Put these facts together and you’ll realize that English is ill-equipped to discuss the rules of reality: the rules of reality are simple, and simple things take lots of language to pin down exactly.

The key word here is “exactly”. It’s easy to give hand-wavy explanations that gloss over the details and can be easily miss-interpreted. This might provide a glimpse into the workings of reality, but it certainly won’t help you understand them.

If you want to actually know the rules, we must discuss them unambiguously. There should be no wiggle room in our descriptions that does not also exist in reality. Insofar as the rules of reality are absolute, our expression of the rules must be absolute.

An unambiguous expression of a truth is called a formalization of that truth. We need formalizations if we hope to accurately express the rules.
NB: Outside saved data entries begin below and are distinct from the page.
Calculated properties

According to rev-vdW-DF2, CuGeSb2Te5 (P3m1) has a heat of formation of -0.1 eV/atom. According to DFT (r2SCAN), C3Si2 (R3m) (+1.5% biaxial strain parallel to (0001)) has a me* of 0.42 m_0. At the DFT (PBEsol) level, InGaAlN3 (Cm) (-1.5% biaxial strain in the (001) plane) shows a lattice parameter a of 11.93 angstrom, a unit-cell edge length b of 3.215 angstrom, a c of 7.877 angstrom, a mass density of 5.772 g/cc, a mean nearest-neighbour distance of 1.933 angstrom and a shortest N–neighbor distance in the first coordination shell of 1.858 angstrom. At the SevenNet-l3i5 (machine-learned potential) level, MoNbSe4 (Cmmm) shows a heat of formation of -0.4 eV/atom. At the TPSS level, CdMg2Bi2 (P-3m1) shows an electronic density of states near the Fermi level (within about 0.2 eV) of 0.262 states/eV per atom. According to RPBE, As2SiTeO8 (Pm) has a harmonic average of the effective mass of holes over crystal directions of 0.752 m_0. According to DFT (PBEsol), Co2NiSi6 (P-3m1) (-1.2% biaxial strain parallel to (0001)) (remark: without LO-TO splitting) has a highest Γ-point phonon frequency of 411 cm⁻¹. According to r²SCAN+D3(BJ)-ATM, Sr2CdWO6 (Imm2) (remark: doubtful) has a me* of 2.14 m_0. At the hybrid DFT (HSE06) level, Rb2MgC2O6 (R-3m) shows a calculated band-gap energy of 6.2 eV. According to DFT (PBEsol), HfO2 (Pca2_1) (+2% axial strain in the [100] direction) (remark: doubtful) has a me* of 1.51 m_0. According to DFT (PBEsol), TlCl (Cmcm) (+0.5% biaxial strain parallel to (100)) has a distance from thallium to the furthest atom in its first coordination sphere of 3.669 angstrom and a strain perpendicular to the (100) plane of -0.533 %. At the MS2 level, double perovskite Ba2CoMoO6 shows a magnetic moment per atom of 0.3 μ_B/atom.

DFT results

Within DFT (LDA), hexagonal Li₂SO (space group P6₃mc, hexagonal) is found to have an E_form of -1.34 eV atom⁻¹.
Within rev-vdW-DF2, orthorhombic manganese selenate (space group Ama2, orthorhombic) is found to have an E_form of -1.12 eV atom⁻¹.
orthorhombic Al₃As₂Sb (space group Imm2, orthorhombic) was studied in DFT (PBE), where its E_form equals -0.36 eV atom⁻¹.
Within DFT (PBE), cubic CrMgO₃ (space group Pm3̄m, cubic) is found to have an E_form of -1.80 eV atom⁻¹.
Within SevenNet-0 (machine-learned potential), NbCo2 (space group Fd-3m) is found to have an E_form of -0.18 eV atom⁻¹. Measurements on it find a formation enthalpy of -13.7 kcal/mol (298 K).
Hg6PAs3 (space group R-3m) was studied in DFT (r2SCAN), where its E_form equals 0.36 eV atom⁻¹.
Cu2GaAlTe4 (space group I-4) was studied in PBEsol+D3, where its E_form equals -0.16 eV atom⁻¹.
hexagonal Sn₃P₄ (space group P6₃/m, hexagonal) was studied in DFT (LDA), where its E_form equals 0.29 eV atom⁻¹.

Calculated properties

At the transition-state theory on HSE06-D3(BJ)//r2SCAN+rVV10 level, the reaction O-H* + HfCp(NMe2)3 → O-Hf(C5H5)(NMe2)2* + HNMe2 (HfCp(NMe2)3 = (cyclopentadienyl)tris(dimethylamido)hafnium) at a full inhibitor layer of benzotriazole (bound by benzotriazole + OH* → C6H4N3* + H2O; 2.1 per nm²), less one molecule per cell, on amorphous SiO2 with 4.1 OH/nm² (10 Pa gas pressure, 1.45 nm² cell) (remark: not checked against measurements; from a constrained structure, not a true saddle; one patch of a glass that a learned potential made; the reference layer relaxed to a lower form; the slab has a lower form; with estimated vibrations) shows a base-10 logarithm of the per-site net rate in s⁻¹ at 150 °C, assuming no competing reactions of 4.0, a base-10 logarithm of the per-site net rate in s⁻¹ at 250 °C, assuming no competing reactions of 2.7 and a base-10 logarithm of the per-site net rate in s⁻¹ at 350 °C, assuming no competing reactions of 1.5.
First-principles data

According to r²SCAN+rVV10, ordered Cs0.5Rb1.5O [Pn-3m] has an energy separation ΔE to the next valence band of 0.00 eV. According to r²SCAN+rVV10, C9H13N3O [P-1] has an energy separation ΔE to the next valence band of 0.05 eV. At the r²SCAN+rVV10 level, SrK6Br8 [Fm-3m] shows an energy separation ΔE to the next valence band of 0.00 eV. At the r²SCAN level, PdMg2O4 [Cmmm] shows an energy separation ΔE to the next valence band of 0.40 eV. According to r²SCAN, Li3Ge3P7 [P2_1/m] has an energy separation ΔE to the next valence band of 0.10 eV. At the r²SCAN level, double perovskite YSr2SbO6 shows an energy separation ΔE to the next valence band of 0.00 eV. According to r²SCAN+rVV10, C15H13F2NO4 [P-1] has an energy separation ΔE to the next valence band of 0.31 eV. At the r²SCAN+rVV10 level, CPO2NF2 [I-4] shows an energy separation ΔE to the next valence band of 0.05 eV.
Simulation summary

DD-PBE0 predicts that the Cl_O defect in a-In-Ga-O (In/Ga = 1/1) (O site, originally CN = 3 with r(O–Ga) = 1.84, 1.84 Å and r(O–In) = 2.18 Å, EC − EF = 0, w.r.t. ½Cl2 and ½O2) (remark: a learned potential made the glass; not checked against measurements; one site in one model) has a formation energy (charge +1) of 2.58 eV.
r2SCAN+rVV10//rev-vdW-DF2 predicts that SiIN(C(CH3)(NCH3))(CH3) adsorbed on Sc/Si-terminated ScSi(010) (axes c < a < b) (remark: the same calculation in rev-vdW-DF2 missed its lab check; the program warned about an electronic state; some starts fell apart, so it may be short-lived) has a formation energy (against CH4(g), NH3(g), SiH4(g), HI(g) and H2(g)) of 1.61 eV.
optB88-vdW//rev-vdW-DF2 predicts that SiN on Mo(110) (remark: the same calculation in rev-vdW-DF2 missed its lab check) has a formation energy (against NH3(g), SiH4(g) and H2(g)) of -1.64 eV.
rev-vdW-DF2 predicts that Al(CH3)3Cl adsorbed on Co(0001) (remark: this method missed its lab check; a bond is so stretched that an adsorbate may be little more than its pieces; some starts fell apart, so it may be short-lived) has a formation energy (against Al(s), CH4(g), HCl(g) and H2(g)) of -0.82 eV.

clean Ru(0001) compared with amorphous Al2O3 with an OH density of 7.2 nm⁻², initial uptake of tricarbonyl(trimethylenemethane)ruthenium after the inhibitor bis(dimethylamino)dimethylsilane (100 Pa; a layer with a one-molecule gap in each cell wherever it stays), precursor at 10 Pa by transition-state theory on optB88-vdW//r²SCAN+rVV10 (no better than guessing on published processes) (remark: r2SCAN+rVV10 missed its lab check on sticking probabilities; first steps on ideal surfaces, not a film's selectivity; one patch of a glass that a learned potential made; the limits are for a further step that takes 1 s or no time; the slab has a lower form; this approach missed its lab check on selectivity; uptake on Ru(0001) may be too high) => lower limit of log10 of the uptake rate on Ru(0001) over that on Al2O3 (150 °C) 3.3, upper limit of log10 of the uptake rate on Ru(0001) over that on Al2O3 (150 °C) 11.9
First-principles data

When Al4Cr3Fe (space group P4/mmm, no. 123) is calculated with LDA (VWN) (remark: not the ground state), the calculated bandgap energy is 0.00 eV.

DFT results

crystal & space group & theory & remark & highest zone-center phonon frequency [cm⁻¹] \\
\hline
SnGe5S6 & P2/m & PET-OMat-S (machine-learned potential) & without LO-TO splitting & 241 \\
MnGe$_{4}$S$_{5}$ & No. 79 & PET-OMat-S (machine-learned potential) & not the ground state; without LO-TO splitting & 237 \\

Simulation summary

1. tetragonal O10Sn3Sr4 (I4/mmm): r2SCAN50 calculated minimum vertical band gap 7.535 eV
2. orthorhombic CoHf4Ru3 (Pmmm): DFT-LDA (remark: doubtful) average volume per atom 15.7 Å³ per atom
3. Cu2HgPbS3Se (Cm): PET-OMAD-S (machine-learned potential) average volume per atom 22.4 Å³ per atom
4. tetragonal BaI2MgS2Sr (I4mm): HSE06 hybrid DFT lattice parameter a 4.957 Å, lattice parameter c 17.55 Å, density 4.369 g/cm3, average nearest-neighbor distance 2.873 Å
5. rhombohedral B3Fe2Os (R32): r2SCAN meta-GGA heat of formation -0.02 eV per atom
6. monoclinic HfReSe3Te (Pm): rVV10 calculated bandgap 0.00 eV
7. tetragonal CoNi5PdPt (P4/mmm): rSCAN magnetic moment 0.76 μB/atom
8. tetragonal CoCr4IrSi2 (P-4m2): DFT (PBEsol) (remark: doubtful) average volume per atom 11.6 Å³ per atom
9. trigonal As2B7InP6 (P3m1): GFN1-xTB (tight binding) average DOS within approximately ±0.4 eV of the Fermi level 0.118 states/eV per atom
10. Y4SeTe5 (C2/m), on the lattice of Y4STe5: r2SCAN meta-GGA average DOS within approximately ±0.2 eV of the Fermi level 0.103 states/eV per atom, polycrystalline shear modulus in the Voigt-Reuss-Hill approximation 21.68 GPa, E_Hill 54.68 GPa, Hill-averaged Poisson ratio 0.261, polycrystalline P-wave velocity 3.535 km/s, polycrystalline transverse sound velocity 2.010 km/s
11. tetragonal BiCuFe (P4/nmm), ε = +1.6% along [001], all other strain components zero: DFT (PBEsol) average nearest-neighbor distance 2.622 Å, shortest Cu–neighbor distance in the first coordination shell 2.526 Å, maximum distance from Cu to its first-shell neighbors 2.989 Å
12. Ti6AlSnC2 (Fm-3m): DFT (PBEsol) heat of formation -0.67 eV per atom
13. orthorhombic ordered CdSn0.5Si0.5As2 (Ama2): SCAN (remark: doubtful: it includes the strain energy of another functional's geometry) heat of formation -0.11 eV per atom
14. rhombohedral Ba2BrSb (R-3m): SevenNet-l3i5 (machine-learned potential) C44 16.49 GPa, Hill-averaged Poisson ratio 0.350, polycrystalline P-wave velocity 2.929 km/s, polycrystalline transverse sound velocity 1.408 km/s, θ_D from the mean sound velocity 136.4 K
15. trigonal BeCdHgSe3 (P3m1), constrained to the BeCdHgS3 lattice: LDA (VWN) calculated minimum vertical band gap 0.350 eV
16. MgIn2SiN4 (I-42m): HSE06 hybrid DFT calculated minimum vertical band gap 2.676 eV, directionally averaged hole effective mass (harmonic mean) 1.044 m_e
17. tetragonal thallium indium telluride (I4/mcm): DFT (PBEsol) average volume per atom 31.4 Å³ per atom [lab value: volume 32.28 Å³/atom (diffraction)]
18. Cs4CrGeBr12 (R-3m), +3% uniaxial strain along [0001], other dimensions held: N12 calculated bandgap 0.00 eV
19. monoclinic C12H6Se6 (C2/c): vdW-DF3-opt1 conduction-band effective mass 2.45 m_e
20. tetragonal Al2InZr (P4/mmm): vdW-DF2 (remark: without LO-TO splitting) highest Γ-point phonon frequency 251 cm^-1
21. orthorhombic N2NbV (Pmm2), uniaxial [010] strain of +1.5%: r2SCAN meta-GGA average DOS within approximately ±0.2 eV of the Fermi level 0.109 states/eV per atom, elastic strain energy 3.552 meV/atom, uniaxial stress (tension positive) 7.857 GPa
22. orthorhombic ordered K0.25Rb0.75LiTe (Fmm2): evGW0@r2SCAN calculated bandgap 3.87 eV
23. triclinic Cl6PtS2 (P-1), at 1 GPa: DFT (PBEsol) calculated bandgap 1.71 eV
24. tetragonal CuN2Na5 (I4/mmm): WC average DOS within approximately ±0.2 eV of the Fermi level 0.426 states/eV per atom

This does not mean that we should use mathematics instead of English. Mathematics is not the only formalization available. The notation used is not important. What is important is that the notation is unambiguous.

It does no good to convince your friend that addition combines numbers if they leave the conversation believing that $1 + 2 = 12$.
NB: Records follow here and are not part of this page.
Calculated properties

RPBE//rev-vdW-DF2 gives Al(iPr-amd)I adsorbed on Al-terminated θ-CuAl2(001) (iPr-amd: N,N'-diisopropylacetamidinate) (remark: the same calculation in rev-vdW-DF2 missed its lab check) an E_form (ref. Al(s), CH4(g), NH3(g), HI(g), H2(g)) of 6.97 eV.
r2SCAN+rVV10//rev-vdW-DF2 gives atomic Cu adsorbed on Cu(111) (remark: the same calculation in rev-vdW-DF2 missed its lab check) a formation energy referenced to solid Cu of 0.97 eV.
optB88-vdW//rev-vdW-DF2 predicts that atomic hydrogen adsorbed on ruthenium (0001) with iodine preadsorbed at 5.9 atoms/nm² (1.02 nm² cell) (remark: the same calculation in rev-vdW-DF2 missed its lab check on clean surfaces) has a formation energy w.r.t. H2 gas of -0.31 eV and a change in adsorption energy relative to the clean surface (positive = weaker binding) of 0.25 eV.
RPBE//rev-vdW-DF2 predicts that CCC adspecies on the Si termination of NiSi2(111) (remark: the same calculation in rev-vdW-DF2 missed its lab check) has a formation energy referenced to gas-phase CH4 and H2 of 7.45 eV.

At the PBE level, Ag<sub>2</sub>NbO<sub>6</sub>Ta in C2/c, #15 shows a ρ of 6.643 g/cc, a nearest-neighbor distance averaged over all atoms of 2.048 Å, a lattice parameter along the a axis of 5.331 Å, a lattice parameter b of 9.516 Å, a lattice parameter c of 11.80 Å and a cell angle beta (conventional cell) of 102.1 °.
According to PBE+D3(BJ), B<sub>3</sub>InN<sub>4</sub> in P-6m2, #187 has a ρ of 3.490 g/cc, a nearest-neighbor distance averaged over all atoms of 1.701 Å, a lattice parameter along the a axis of 2.946 Å and an average distance from the In site to its 3 nearest neighbors of 1.701 Å.
According to PBEsol, GeIr<sub>2</sub>Ni<sub>6</sub>Si<sub>3</sub> in Pm, #6 has a ρ of 10.61 g/cc, a nearest-neighbor distance averaged over all atoms of 2.326 Å, a lattice parameter along the a axis of 5.168 Å, a lattice parameter b of 3.729 Å, a lattice parameter c of 7.254 Å and a cell angle beta (conventional cell) of 90.36 °.
At the rev-vdW-DF2 level, CoNiO4 in Amm2 shows a ρ of 5.585 g/cc, a nearest-neighbor distance averaged over all atoms of 1.852 Å, a lattice parameter along the a axis of 3.849 Å, a lattice parameter b of 2.779 Å, a lattice parameter c of 10.10 Å and an average distance from the Ni site to its 6 nearest neighbors of 1.905 Å.
At the LDA level, AlGaN<sub>8</sub>Y<sub>6</sub> in C2/m, #12 shows a ρ of 6.088 g/cc, a nearest-neighbor distance averaged over all atoms of 2.298 Å, a lattice parameter along the a axis of 21.29 Å, a lattice parameter b of 3.320 Å, a lattice parameter c of 5.751 Å and a cell angle beta (conventional cell) of 95.16 °.
According to PBEsol, CuAu-type As<sub>2</sub>GaIn has a ρ of 5.468 g/cc, a nearest-neighbor distance averaged over all atoms of 2.513 Å, a lattice parameter along the a axis of 4.146 Å, a lattice parameter c of 5.906 Å and an average distance from the As site to its 4 nearest neighbors of 2.547 Å.
According to PBEsol, OsTcO6 in P4/mmm has a ρ of 6.138 g/cc, a lattice parameter along the a axis of 5.279 Å, a lattice parameter c of 3.729 Å and an average distance from the Os site to its 6 nearest neighbors of 1.873 Å.
At the PBEsol level, CuO<sub>3</sub>Sn in C2/m, #12 shows a ρ of 6.243 g/cc, a nearest-neighbor distance averaged over all atoms of 1.977 Å, a lattice parameter along the a axis of 11.20 Å, a lattice parameter b of 3.237 Å, a lattice parameter c of 7.210 Å and a cell angle beta (conventional cell) of 110.5 °.
At the PBEsol level, AlInO<sub>4</sub>Sr in R3m, #160 shows a ρ of 5.220 g/cc, a nearest-neighbor distance averaged over all atoms of 2.024 Å, a lattice parameter along the a axis of 3.424 Å, a lattice parameter c of 27.57 Å and an average distance from the Sr site to its 4 nearest neighbors of 2.284 Å.
According to PBEsol, Al<sub>2</sub>CaO<sub>6</sub>Zr in Imm2, #44 has a ρ of 4.711 g/cc, a nearest-neighbor distance averaged over all atoms of 1.936 Å, a lattice parameter along the a axis of 5.202 Å, a lattice parameter b of 7.399 Å, a lattice parameter c of 5.151 Å and an average distance from the Ca site to its 5 nearest neighbors of 2.338 Å.
At the PBE level, Al<sub>3</sub>As<sub>4</sub>In in P-4m2, #115 shows a ρ of 4.127 g/cc, a nearest-neighbor distance averaged over all atoms of 2.510 Å, a lattice parameter along the a axis of 4.130 Å, a lattice parameter c of 11.69 Å and an average distance from the In site to its 4 nearest neighbors of 2.640 Å.
According to rev-vdW-DF2, CuNi<sub>3</sub>O<sub>4</sub> in Fmmm, #69 has a ρ of 6.881 g/cc, a nearest-neighbor distance averaged over all atoms of 2.007 Å, a lattice parameter along the a axis of 5.792 Å, a lattice parameter b of 5.794 Å, a lattice parameter c of 8.733 Å and an average distance from the Ni site to its 4 nearest neighbors of 2.039 Å.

When discussing the actual way reality works it is important to be exact. For this reason, you must be presented with the equations that govern the rules of reality.

Simplifience will not use the archaic notation of mathematics, preferring a simplified version. But you must be presented with equations all the same.

The equations will be explained in English. I will build up your intuitions for them and I will show you how they work. If all goes well, you will grasp the rules of reality without needing to refer to the equations.

But all will not go well. The English language is simply too powerful. Words are imperfect, they say things that we never intended them to say.

My explanations will have holes. My descriptions will be inexact. My analogies will break down at the edges.

I give you the equations for when my words fail you. When you are left confused, the equations have the answers. Where my sentences contain ambiguity, the equations do not.

Never feel intimidated by an equation. Equations are clarifying tools. They are fallbacks that protect us when we’re burned by the many meanings of common languages. Formalizations are the only way to prevent errors in translation.

The rules of reality are simpler than you think, and they can be expressed in English. But in order to ensure that the rules are accurately translating from my mind to yours, you must have the equations.